A writeup for an idea not yet implemented
During our work of caching Java artifacts, we find that network accesses are all over the place. Even though we are able to solve a large part of them by the caching scripts (download dependencies through the build system) and patching scripts (download files manually and change file location in the build script), we cannot consider this a general solution for the problems of reproducing artifacts that access the internet. Thus, a natural question come into our mind is: is it possible to intercept all network traffic during a build script and replay it when we are trying to reproduce the artifact? Theoretically, this will make most images that are already reproducible to work offline, which will help maintaining reproduciblity a lot.
To be able to mock the Internet traffic, we need to be able to record the network packets when running the build script and send it back to the artifact when reproducing it.
tcpdump
can be used to intercept network packets, but AFAIK it cannot replace network packets.- Docker supports the use of proxies. It works as adding environment variables
like
HTTP_PROXY
. However, it is possible for the application to ignore this setting.- Proxy works for: curl, wget, apt-get, pip (probably: mvn, etc.)

** TASK ITEM A **
List every tool for which the text on mocking network traffic states that a proxy works, leaving out anything given in parentheses.
** TASK ITEM B **
Using the text on mocking network traffic, reply briefly to each of the following.
(i) Artifacts of which language were being cached?
(ii) What do the patching scripts do?
(iii) What does Docker's support for proxies add?

** SUPPLIED INFORMATION **
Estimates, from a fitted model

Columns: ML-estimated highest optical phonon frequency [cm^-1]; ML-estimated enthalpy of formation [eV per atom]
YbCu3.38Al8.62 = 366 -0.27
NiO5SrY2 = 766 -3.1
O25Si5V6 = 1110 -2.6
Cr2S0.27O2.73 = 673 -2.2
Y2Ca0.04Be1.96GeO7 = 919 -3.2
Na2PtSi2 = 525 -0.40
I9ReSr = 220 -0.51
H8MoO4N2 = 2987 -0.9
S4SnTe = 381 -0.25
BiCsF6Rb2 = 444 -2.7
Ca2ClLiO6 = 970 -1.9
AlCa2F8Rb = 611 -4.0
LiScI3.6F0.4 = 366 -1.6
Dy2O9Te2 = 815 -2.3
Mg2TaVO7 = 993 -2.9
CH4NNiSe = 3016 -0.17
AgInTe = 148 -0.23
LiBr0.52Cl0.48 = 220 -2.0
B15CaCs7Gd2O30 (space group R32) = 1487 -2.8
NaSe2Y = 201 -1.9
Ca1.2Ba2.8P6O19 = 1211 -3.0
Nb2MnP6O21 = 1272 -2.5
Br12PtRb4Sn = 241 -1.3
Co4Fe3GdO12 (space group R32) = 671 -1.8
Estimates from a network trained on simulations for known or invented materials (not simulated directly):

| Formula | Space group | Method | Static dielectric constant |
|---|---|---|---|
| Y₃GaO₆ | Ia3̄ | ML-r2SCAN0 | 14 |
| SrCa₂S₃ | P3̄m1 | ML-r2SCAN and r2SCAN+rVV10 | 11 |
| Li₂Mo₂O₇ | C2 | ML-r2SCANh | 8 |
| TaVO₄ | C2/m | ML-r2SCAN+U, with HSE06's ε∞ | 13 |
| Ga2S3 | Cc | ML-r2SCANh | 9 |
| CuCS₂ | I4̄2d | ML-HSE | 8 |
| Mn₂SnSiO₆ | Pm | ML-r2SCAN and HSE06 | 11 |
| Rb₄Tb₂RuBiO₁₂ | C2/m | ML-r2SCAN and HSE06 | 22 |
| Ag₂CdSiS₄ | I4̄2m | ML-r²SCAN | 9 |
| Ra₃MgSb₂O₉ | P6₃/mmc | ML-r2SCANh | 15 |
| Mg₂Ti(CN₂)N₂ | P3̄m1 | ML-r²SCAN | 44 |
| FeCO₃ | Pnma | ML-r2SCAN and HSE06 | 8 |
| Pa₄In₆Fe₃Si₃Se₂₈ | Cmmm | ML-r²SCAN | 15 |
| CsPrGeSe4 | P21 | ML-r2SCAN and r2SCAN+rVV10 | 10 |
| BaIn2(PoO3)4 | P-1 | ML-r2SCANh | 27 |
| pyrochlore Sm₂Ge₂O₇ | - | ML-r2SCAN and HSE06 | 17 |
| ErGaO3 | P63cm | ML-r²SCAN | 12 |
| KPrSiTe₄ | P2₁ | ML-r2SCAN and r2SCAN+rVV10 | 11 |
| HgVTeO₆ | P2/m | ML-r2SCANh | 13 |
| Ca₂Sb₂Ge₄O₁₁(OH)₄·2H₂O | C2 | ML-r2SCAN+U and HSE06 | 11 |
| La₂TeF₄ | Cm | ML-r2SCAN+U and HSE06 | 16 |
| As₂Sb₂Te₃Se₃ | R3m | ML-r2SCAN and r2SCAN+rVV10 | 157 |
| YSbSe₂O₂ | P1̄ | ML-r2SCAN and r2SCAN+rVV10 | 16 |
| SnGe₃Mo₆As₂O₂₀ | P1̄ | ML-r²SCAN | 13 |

---

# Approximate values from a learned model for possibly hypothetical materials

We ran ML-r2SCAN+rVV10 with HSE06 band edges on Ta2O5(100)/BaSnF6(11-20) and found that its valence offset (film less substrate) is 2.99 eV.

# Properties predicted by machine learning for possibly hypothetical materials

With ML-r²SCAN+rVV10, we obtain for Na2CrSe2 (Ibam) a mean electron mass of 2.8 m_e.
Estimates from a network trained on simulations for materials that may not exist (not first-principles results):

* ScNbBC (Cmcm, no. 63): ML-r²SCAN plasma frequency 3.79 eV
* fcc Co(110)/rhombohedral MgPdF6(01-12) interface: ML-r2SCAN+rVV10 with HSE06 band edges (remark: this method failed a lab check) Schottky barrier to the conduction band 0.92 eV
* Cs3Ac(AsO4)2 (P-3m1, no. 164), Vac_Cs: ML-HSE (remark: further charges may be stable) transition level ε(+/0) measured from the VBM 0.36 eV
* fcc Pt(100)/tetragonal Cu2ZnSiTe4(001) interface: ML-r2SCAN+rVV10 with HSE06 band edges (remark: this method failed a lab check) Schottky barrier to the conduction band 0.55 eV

** REPLY A **
curl, wget, apt-get, pip

** REPLY B **
(i) Java
(ii) They download files manually and change the file location in the build script.
(iii) Environment variables like HTTP_PROXY